Back home, buried in a box of old photos, I have something that should be in a time capsule.
It’s an 8×10 black and white photograph of me when I was seven years old. The year was 1966.
But I’m not alone. It’s a class picture from my First Communion. I’m standing with 50 other children, lined up in front of the altar at St. Peter’s Catholic Church in Olney, Maryland.
The picture doesn’t tell the whole story. I remember wearing a navy blue clip-on necktie and a suit that was too big. I remember the days leading up to it, when Sister St. Margaret made us practice how to receive communion.
I remember the mystery and the wonder of it all.
As I was putting together my thoughts for tonight, I found myself thinking back on that time in my life. I don’t think it’s a coincidence. This is a night saturated in memory.
It is a moment to recall how it all began, to think more deeply about the extraordinary gift that we received and that we continue to receive.
It is a night when we need to remember.
In fact, that’s where this sacred Triduum begins: before we do anything else, we are called to remember.
We hear it in the first reading, from Exodus, the Lord’s words to Moses and Aaron: “This day shall be a memorial feast for you … a perpetual institution.”
We hear it from St. Paul, who wrote the first account of what happened at the Last Supper, handing on what was handed to him and inscribing these words in scripture, “Do this in remembrance of me.”
And in the Gospel, after washing the feet of his apostles, Jesus tells them, “I have given you a model to follow.” He tells them, in effect: remember what I have done, and do this for others.
For decades, scientists and psychologists have studied the mystery of memory — how memories inspire us, shape us, define us.
One neuropsychologist wrote: “Memories form the basis of what we can imagine and create. We are what we remember.”
It becomes part of our story.
Well, tonight, this is our story, one of sacrifice and surrender and boundless love.
It is the story of what Jesus gave us on the night before his Passion — the very gift of himself under the appearance of bread and wine.
And it is a story being told because we are part of a long line of believers who have gathered on nights like this, in different places and times, in cities and villages and fields and catacombs, to live out his words: “Do this in remembrance of me.”
One place where they are gathering again this Holy Week is Ukraine.
Men, women and children are praying in churches and convents. They are coming together in basements and in underground train stations. There are Roman Catholic priests this Holy Thursday celebrating Mass by candlelight behind barricades and in bomb shelters.
They believe. They hope. They pray. Because they hear Christ’s words call out across history.
“Do this in remembrance of me.”
And so they do.
Here is faith in a moment of doubt, hope in a time of fear, peace amid the ravages of war.

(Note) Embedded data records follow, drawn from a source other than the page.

Computed values

Crystal & Space group & Method & States at the Fermi level [per eV per atom] \\
\hline
orthorhombic La₃Pt & Pnma & r²SCAN & 0.84 \\
orthorhombic zirconium cobalt hydride (ZrCoH₃) & Cmcm & r²SCAN & 0.20 \\
tetragonal FeCu₃ & P4/mmm & r²SCAN & 0.45 \\
cubic ZrFe₄Sn & F-43m & r²SCAN & 0.98 \\
orthorhombic Pr₃NiGa₁₀ & Pmmm & r²SCAN & 0.25 \\
orthorhombic La₂PtCu & Pmc2₁ & r²SCAN & 0.87 \\
monoclinic TiTeSe & P2₁/m & r²SCAN+rVV10 & 0.28 \\
orthorhombic YThOsGa & Amm2 & r²SCAN & 0.72 \\
cubic YScGaAl & F-43m & r²SCAN & 0.41 \\
monoclinic Pd₄Cu₃Ge₂ & C2/m & r²SCAN & 0.28 \\
orthorhombic MgRhSi₂ & Cmcm & r²SCAN & 0.28 \\
orthorhombic Sc₂HfNi & Cmcm & r²SCAN & 1.02 \\
tetragonal Fe₂MnAl & I4mm & r²SCAN & 0.73 \\
WMo2 & Cmcm & r²SCAN & 0.48 \\
Y3InO & Ama2 & r²SCAN+rVV10 & 0.38 \\
monoclinic Sr₆PdAu₃ & P2₁/m & r²SCAN & 0.67 \\
V3Cr2Ga & P4/mmm & r²SCAN & 0.68 \\
cubic Mg₃TiNi₂ & Fd-3m & r²SCAN & 0.43 \\
monoclinic ScTiTe₄ & P2/m & r²SCAN+rVV10 & 0.33 \\
TiMnSi2 & Immm & r²SCAN & 0.42 \\
Sr3Pt2Ge4 & C2/m & r²SCAN & 0.39 \\
orthorhombic Y₁₀IrSb₅ & Pmc2₁ & r²SCAN+rVV10 & 0.61 \\
monoclinic Ta₂Pd₃Pt₄ & C2/m & r²SCAN & 0.50 \\
monoclinic VNi₆Rh₂ & C2/m & r²SCAN & 0.82 \\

Many of those priests have chosen to stay with their people, despite the danger. They will tell you: this is where they belong.
It is a humbling reminder, and it cannot be said often enough: pray for priests.
Especially here and now. On this night when we celebrate the institution of the Eucharist, we also celebrate the institution of the priesthood.
Pray for all the men who answer the call to serve, including the men who are in this sanctuary tonight, my brother clergy, who walk this journey with us. I know as well as anyone that the last two years have not been easy on them.
Give thanks to God for the men who make it possible for the story, our story, to continue to be told with every Mass, every anointing, every act of reconciliation, every baptism and wedding.
Even now, a new chapter in the story is about to be written.
In just 48 hours, the Elect from RCIA who are here with us tonight will receive their First Communion.
Your First Communion will be a little different from mine. Among other things, your pictures will be in color. And you’re a little older now than I was.
As we begin this sacred Triduum, savor this moment. Cherish the story you are a part of. Keep telling it. With your commitment. With your lives. With your love for one another.
And with profound gratitude.
We are blessed, every one of us, to be here tonight — some of us, for the first time in a long time. It feels like home — like we are gathered again around the table for thanksgiving.
Which is exactly what we are doing.
The word “Eucharist” means “thanksgiving.” How much we have to be thankful for!
Across these three days, we can only be humbled and overwhelmed, as we give thanks to Almighty God for something beyond measure, the gift of his Son.
We cannot forget that.
A French proverb says: “Gratitude is the memory of the heart.”
The heart remembers.
And so tonight, we remember once more.
In a special way this evening, we remember how it all began — that before he opened his arms on the cross for us, God got down on his knees for us.
“As I have done for you, you should also do.”
As we embark on the great journey of these three days, let us pray that we hold that in our hearts, so all that we do will be in remembrance of him.